| WHAT IS NEEDED |
Return, from the data that follows, each line that holds the word "between".
### LISTED ENTRIES
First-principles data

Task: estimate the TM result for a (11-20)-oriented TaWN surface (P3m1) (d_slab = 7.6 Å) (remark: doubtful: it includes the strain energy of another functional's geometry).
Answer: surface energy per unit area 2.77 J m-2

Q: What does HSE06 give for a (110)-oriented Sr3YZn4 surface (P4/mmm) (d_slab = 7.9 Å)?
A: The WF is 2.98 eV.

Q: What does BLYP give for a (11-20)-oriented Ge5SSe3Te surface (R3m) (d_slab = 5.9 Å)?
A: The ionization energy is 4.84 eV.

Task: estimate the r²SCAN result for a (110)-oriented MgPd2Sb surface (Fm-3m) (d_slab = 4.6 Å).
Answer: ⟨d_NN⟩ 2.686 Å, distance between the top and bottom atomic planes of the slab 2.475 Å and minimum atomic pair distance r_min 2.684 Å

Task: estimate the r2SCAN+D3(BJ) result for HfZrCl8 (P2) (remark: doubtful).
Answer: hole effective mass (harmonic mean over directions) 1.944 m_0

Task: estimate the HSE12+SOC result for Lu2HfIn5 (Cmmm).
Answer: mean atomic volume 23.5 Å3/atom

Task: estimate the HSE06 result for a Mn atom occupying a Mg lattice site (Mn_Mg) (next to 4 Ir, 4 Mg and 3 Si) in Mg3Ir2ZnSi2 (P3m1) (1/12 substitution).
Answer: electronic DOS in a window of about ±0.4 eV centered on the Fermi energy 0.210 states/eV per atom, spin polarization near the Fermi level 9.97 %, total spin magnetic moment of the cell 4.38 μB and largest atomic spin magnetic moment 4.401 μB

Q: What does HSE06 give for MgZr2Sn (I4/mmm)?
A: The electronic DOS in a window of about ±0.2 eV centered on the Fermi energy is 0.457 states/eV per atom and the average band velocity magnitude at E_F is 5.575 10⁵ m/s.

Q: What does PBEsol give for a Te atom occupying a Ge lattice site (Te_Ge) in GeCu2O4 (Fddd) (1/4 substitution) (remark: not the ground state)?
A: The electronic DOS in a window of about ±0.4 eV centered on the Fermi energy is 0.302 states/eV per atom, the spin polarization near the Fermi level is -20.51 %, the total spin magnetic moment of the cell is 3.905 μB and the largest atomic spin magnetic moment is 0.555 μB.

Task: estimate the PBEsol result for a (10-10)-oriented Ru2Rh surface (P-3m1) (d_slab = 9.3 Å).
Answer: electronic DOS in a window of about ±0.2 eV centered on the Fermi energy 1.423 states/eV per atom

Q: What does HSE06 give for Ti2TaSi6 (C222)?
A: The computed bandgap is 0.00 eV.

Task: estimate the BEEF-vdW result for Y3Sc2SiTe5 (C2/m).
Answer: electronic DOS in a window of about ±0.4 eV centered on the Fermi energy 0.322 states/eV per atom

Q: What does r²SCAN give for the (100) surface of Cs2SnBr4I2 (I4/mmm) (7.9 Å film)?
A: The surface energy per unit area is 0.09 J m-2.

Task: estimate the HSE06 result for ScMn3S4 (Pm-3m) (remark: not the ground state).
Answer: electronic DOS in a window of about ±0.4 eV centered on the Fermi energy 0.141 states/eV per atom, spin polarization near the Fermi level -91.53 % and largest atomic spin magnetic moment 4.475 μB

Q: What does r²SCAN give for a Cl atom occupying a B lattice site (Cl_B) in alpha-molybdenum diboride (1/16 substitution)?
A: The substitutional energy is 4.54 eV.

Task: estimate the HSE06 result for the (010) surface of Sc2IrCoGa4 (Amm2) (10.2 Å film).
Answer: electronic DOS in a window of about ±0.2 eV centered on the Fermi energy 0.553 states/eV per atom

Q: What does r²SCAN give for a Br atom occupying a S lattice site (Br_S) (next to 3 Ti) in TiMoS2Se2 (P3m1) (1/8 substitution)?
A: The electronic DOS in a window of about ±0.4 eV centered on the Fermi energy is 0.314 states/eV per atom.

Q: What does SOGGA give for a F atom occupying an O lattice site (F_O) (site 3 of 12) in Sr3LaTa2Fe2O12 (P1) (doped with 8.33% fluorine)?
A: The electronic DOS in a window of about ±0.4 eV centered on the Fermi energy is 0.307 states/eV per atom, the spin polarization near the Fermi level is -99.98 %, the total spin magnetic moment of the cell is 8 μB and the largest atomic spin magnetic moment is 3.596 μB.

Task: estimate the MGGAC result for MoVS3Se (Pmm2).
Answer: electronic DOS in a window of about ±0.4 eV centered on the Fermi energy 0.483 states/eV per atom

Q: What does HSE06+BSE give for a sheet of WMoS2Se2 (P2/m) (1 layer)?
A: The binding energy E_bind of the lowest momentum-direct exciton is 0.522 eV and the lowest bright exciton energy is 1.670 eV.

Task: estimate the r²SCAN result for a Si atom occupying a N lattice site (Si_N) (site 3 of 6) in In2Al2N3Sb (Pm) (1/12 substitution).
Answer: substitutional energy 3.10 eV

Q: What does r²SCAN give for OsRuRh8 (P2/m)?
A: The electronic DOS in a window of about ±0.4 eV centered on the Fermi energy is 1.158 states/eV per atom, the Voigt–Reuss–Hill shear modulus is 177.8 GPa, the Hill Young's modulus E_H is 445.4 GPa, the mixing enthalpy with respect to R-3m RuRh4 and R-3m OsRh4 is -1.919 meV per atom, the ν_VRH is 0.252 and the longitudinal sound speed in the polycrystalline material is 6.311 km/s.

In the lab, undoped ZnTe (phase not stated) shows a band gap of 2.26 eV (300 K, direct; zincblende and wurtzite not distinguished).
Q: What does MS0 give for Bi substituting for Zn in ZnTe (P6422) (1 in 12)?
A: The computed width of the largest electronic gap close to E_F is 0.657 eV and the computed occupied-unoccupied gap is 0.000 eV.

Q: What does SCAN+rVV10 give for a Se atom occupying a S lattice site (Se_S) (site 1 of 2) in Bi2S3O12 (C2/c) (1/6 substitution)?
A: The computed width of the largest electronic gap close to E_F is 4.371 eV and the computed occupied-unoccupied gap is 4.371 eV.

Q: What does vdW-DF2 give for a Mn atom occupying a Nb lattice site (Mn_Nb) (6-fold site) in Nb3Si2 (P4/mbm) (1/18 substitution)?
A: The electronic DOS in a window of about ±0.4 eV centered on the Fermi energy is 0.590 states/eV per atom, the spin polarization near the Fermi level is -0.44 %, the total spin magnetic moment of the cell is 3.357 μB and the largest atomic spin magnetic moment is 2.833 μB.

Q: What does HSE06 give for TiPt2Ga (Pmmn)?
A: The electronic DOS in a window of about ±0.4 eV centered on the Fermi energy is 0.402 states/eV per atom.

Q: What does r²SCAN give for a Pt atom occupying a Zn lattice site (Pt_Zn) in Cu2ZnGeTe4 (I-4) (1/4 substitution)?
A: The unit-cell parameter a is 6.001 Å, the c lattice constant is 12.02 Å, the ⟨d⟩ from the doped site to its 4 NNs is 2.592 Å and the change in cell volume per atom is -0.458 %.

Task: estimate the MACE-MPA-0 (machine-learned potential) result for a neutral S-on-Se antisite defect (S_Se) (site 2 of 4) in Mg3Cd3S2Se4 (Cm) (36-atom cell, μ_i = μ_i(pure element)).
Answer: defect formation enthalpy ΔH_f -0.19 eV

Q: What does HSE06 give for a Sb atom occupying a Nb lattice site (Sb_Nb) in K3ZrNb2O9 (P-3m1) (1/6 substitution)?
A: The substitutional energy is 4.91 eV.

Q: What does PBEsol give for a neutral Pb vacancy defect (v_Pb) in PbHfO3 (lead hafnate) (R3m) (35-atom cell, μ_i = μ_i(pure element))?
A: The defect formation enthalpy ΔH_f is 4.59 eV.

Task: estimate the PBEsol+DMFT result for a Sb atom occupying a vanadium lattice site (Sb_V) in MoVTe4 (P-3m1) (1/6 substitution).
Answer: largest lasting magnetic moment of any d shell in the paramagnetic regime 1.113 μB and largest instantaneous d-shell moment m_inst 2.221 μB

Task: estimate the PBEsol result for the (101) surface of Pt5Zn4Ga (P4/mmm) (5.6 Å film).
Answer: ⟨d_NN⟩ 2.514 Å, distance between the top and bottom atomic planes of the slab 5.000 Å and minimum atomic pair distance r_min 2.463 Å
######
### LISTED ENTRIES
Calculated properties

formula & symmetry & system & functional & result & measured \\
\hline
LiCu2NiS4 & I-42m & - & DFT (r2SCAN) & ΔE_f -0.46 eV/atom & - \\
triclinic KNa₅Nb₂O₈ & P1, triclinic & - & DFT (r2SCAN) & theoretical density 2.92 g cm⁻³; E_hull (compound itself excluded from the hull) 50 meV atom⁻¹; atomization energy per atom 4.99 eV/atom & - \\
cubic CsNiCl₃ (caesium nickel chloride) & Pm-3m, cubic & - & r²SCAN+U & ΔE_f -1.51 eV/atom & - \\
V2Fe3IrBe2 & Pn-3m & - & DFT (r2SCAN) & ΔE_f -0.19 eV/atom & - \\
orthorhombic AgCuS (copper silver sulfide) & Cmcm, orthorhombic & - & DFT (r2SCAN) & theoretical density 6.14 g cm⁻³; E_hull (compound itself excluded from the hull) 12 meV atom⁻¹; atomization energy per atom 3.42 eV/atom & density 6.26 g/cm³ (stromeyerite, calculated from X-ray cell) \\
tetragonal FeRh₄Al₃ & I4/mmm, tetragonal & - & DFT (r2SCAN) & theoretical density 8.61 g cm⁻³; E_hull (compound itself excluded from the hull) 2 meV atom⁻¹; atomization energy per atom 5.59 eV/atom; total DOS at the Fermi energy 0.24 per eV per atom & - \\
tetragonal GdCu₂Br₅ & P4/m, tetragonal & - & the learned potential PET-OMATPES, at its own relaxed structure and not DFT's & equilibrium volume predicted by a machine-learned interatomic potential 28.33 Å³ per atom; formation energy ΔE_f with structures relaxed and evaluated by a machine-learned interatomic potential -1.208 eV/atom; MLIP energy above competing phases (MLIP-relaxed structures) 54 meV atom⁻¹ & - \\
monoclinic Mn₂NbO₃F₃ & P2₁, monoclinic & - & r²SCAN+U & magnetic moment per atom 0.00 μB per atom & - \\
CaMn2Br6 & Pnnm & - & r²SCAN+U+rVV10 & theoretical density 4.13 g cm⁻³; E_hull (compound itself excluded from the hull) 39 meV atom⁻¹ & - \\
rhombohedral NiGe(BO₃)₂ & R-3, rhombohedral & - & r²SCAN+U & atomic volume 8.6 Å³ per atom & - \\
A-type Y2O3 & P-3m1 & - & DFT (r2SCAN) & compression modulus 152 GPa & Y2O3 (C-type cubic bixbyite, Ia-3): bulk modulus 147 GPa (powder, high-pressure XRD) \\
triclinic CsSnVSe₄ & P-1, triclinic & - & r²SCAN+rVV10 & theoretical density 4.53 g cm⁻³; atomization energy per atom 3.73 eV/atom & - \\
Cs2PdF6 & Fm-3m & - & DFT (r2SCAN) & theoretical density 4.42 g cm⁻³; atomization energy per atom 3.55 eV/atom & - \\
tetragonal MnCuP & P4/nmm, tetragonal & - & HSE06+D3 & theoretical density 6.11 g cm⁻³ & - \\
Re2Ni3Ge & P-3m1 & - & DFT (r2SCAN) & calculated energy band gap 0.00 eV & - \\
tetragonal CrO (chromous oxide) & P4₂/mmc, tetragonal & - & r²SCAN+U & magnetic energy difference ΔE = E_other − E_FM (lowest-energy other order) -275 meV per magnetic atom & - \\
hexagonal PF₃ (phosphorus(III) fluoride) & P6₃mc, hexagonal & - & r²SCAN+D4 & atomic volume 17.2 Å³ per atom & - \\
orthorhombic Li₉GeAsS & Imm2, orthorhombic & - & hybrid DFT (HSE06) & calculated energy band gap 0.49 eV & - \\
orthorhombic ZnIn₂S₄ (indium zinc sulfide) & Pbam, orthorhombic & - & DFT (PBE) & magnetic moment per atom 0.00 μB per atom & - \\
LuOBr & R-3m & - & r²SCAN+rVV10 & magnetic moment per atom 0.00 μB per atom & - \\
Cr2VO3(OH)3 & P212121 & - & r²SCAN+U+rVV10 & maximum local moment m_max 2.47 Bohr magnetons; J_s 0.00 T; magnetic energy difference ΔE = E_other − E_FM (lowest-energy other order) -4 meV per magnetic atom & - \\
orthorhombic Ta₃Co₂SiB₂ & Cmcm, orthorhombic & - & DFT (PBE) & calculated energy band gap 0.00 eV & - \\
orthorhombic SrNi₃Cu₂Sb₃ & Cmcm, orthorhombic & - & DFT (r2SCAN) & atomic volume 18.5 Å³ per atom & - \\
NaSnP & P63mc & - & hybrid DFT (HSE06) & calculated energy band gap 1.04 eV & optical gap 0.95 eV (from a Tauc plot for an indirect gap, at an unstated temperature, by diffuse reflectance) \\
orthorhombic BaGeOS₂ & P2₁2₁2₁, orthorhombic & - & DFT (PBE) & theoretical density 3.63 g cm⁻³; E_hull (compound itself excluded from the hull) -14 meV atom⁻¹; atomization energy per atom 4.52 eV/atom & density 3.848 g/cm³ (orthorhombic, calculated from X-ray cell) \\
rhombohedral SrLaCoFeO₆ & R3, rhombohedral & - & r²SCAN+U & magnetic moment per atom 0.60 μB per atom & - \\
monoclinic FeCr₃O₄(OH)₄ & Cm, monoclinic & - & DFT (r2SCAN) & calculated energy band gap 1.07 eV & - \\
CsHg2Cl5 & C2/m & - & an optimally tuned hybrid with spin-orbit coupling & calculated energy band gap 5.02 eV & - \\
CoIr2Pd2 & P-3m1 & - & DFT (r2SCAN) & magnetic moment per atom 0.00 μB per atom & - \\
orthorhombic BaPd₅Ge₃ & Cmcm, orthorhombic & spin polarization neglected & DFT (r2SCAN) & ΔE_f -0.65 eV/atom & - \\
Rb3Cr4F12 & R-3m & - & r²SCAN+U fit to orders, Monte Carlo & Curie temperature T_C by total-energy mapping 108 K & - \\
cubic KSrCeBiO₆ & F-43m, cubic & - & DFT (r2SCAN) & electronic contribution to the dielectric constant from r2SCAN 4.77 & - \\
######
### LISTED ENTRIES
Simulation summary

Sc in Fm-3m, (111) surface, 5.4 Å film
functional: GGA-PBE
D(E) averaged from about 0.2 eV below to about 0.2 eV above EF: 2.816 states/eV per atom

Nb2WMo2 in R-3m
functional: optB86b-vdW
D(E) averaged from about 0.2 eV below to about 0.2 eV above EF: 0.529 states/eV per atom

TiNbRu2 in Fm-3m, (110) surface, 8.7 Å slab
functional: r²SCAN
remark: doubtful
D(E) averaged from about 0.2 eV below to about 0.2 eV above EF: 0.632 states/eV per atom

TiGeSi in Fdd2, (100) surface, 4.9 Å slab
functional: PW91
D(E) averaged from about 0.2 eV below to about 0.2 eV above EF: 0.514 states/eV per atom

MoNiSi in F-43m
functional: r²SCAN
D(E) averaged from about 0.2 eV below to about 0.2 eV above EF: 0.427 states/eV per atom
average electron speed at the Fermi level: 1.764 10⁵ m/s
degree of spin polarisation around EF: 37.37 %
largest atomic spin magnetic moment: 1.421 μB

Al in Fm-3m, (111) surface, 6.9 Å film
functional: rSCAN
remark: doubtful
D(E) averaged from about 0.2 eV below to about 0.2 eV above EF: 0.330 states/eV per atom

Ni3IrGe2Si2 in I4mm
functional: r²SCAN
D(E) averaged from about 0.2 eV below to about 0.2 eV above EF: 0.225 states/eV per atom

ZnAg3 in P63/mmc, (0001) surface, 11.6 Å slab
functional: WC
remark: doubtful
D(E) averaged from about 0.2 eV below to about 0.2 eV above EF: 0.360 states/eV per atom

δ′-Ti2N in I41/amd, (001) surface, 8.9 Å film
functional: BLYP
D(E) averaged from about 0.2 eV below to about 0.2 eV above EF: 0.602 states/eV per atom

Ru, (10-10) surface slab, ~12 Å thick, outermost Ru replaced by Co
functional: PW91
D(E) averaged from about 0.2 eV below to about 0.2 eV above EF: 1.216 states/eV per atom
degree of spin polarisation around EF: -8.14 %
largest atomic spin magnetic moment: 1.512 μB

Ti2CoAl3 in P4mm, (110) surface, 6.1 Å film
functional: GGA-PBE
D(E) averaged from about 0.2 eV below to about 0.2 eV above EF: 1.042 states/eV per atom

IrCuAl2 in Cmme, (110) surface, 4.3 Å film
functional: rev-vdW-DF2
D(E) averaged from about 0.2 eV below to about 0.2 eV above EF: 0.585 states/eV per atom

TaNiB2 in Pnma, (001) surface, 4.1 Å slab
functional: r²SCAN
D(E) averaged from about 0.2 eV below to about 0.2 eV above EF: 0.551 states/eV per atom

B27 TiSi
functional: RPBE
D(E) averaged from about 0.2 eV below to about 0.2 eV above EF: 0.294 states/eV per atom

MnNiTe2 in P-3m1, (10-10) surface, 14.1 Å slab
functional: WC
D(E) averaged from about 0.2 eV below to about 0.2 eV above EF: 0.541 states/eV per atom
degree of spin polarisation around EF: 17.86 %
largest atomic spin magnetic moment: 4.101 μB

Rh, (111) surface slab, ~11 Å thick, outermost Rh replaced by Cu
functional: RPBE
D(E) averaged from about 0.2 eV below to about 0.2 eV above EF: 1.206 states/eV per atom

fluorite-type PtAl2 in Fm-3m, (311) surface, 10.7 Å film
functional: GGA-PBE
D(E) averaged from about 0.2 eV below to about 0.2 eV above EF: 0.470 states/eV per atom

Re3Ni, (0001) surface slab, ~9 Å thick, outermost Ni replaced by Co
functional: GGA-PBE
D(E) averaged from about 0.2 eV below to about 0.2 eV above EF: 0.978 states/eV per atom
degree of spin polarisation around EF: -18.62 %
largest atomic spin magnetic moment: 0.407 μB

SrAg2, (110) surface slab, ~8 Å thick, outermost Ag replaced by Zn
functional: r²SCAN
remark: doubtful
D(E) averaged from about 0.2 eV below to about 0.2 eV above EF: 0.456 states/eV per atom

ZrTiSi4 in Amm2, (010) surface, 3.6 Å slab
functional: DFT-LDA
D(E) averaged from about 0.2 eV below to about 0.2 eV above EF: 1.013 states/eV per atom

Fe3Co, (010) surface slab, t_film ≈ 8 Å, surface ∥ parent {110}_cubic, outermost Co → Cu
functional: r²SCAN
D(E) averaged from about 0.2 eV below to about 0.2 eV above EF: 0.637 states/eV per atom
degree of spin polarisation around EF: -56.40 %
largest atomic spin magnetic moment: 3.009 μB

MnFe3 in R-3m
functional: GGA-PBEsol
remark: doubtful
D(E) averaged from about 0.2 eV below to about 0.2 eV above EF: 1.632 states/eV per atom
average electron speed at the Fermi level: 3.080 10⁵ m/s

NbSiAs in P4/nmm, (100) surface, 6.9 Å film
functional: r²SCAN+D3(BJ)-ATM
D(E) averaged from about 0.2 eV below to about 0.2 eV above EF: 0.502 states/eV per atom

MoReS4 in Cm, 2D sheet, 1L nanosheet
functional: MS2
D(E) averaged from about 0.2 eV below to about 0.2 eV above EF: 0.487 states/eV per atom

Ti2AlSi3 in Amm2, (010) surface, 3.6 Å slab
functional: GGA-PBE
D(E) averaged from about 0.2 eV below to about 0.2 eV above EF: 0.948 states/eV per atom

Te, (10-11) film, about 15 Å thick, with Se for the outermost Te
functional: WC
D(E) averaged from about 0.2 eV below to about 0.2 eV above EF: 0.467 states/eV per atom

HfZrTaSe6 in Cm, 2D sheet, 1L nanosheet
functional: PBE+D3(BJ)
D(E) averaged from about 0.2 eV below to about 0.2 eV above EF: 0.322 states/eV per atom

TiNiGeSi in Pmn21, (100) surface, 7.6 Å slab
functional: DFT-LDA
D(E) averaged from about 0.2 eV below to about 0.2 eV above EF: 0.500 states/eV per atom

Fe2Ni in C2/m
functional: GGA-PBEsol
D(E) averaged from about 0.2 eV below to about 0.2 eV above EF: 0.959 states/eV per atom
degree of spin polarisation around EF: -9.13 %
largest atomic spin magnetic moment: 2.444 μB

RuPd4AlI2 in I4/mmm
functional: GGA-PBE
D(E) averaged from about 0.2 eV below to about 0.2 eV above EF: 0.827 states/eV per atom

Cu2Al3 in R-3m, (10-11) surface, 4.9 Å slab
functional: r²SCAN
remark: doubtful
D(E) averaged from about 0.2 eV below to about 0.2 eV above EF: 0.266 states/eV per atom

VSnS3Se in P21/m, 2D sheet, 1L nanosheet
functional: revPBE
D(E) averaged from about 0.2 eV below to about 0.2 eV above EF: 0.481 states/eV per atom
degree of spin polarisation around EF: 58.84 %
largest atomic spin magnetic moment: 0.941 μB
######
| SOLUTION |
Answer: ⟨d_NN⟩ 2.686 Å, distance between the top and bottom atomic planes of the slab 2.475 Å and minimum atomic pair distance r_min 2.684 Å
Answer: ⟨d_NN⟩ 2.514 Å, distance between the top and bottom atomic planes of the slab 5.000 Å and minimum atomic pair distance r_min 2.463 Å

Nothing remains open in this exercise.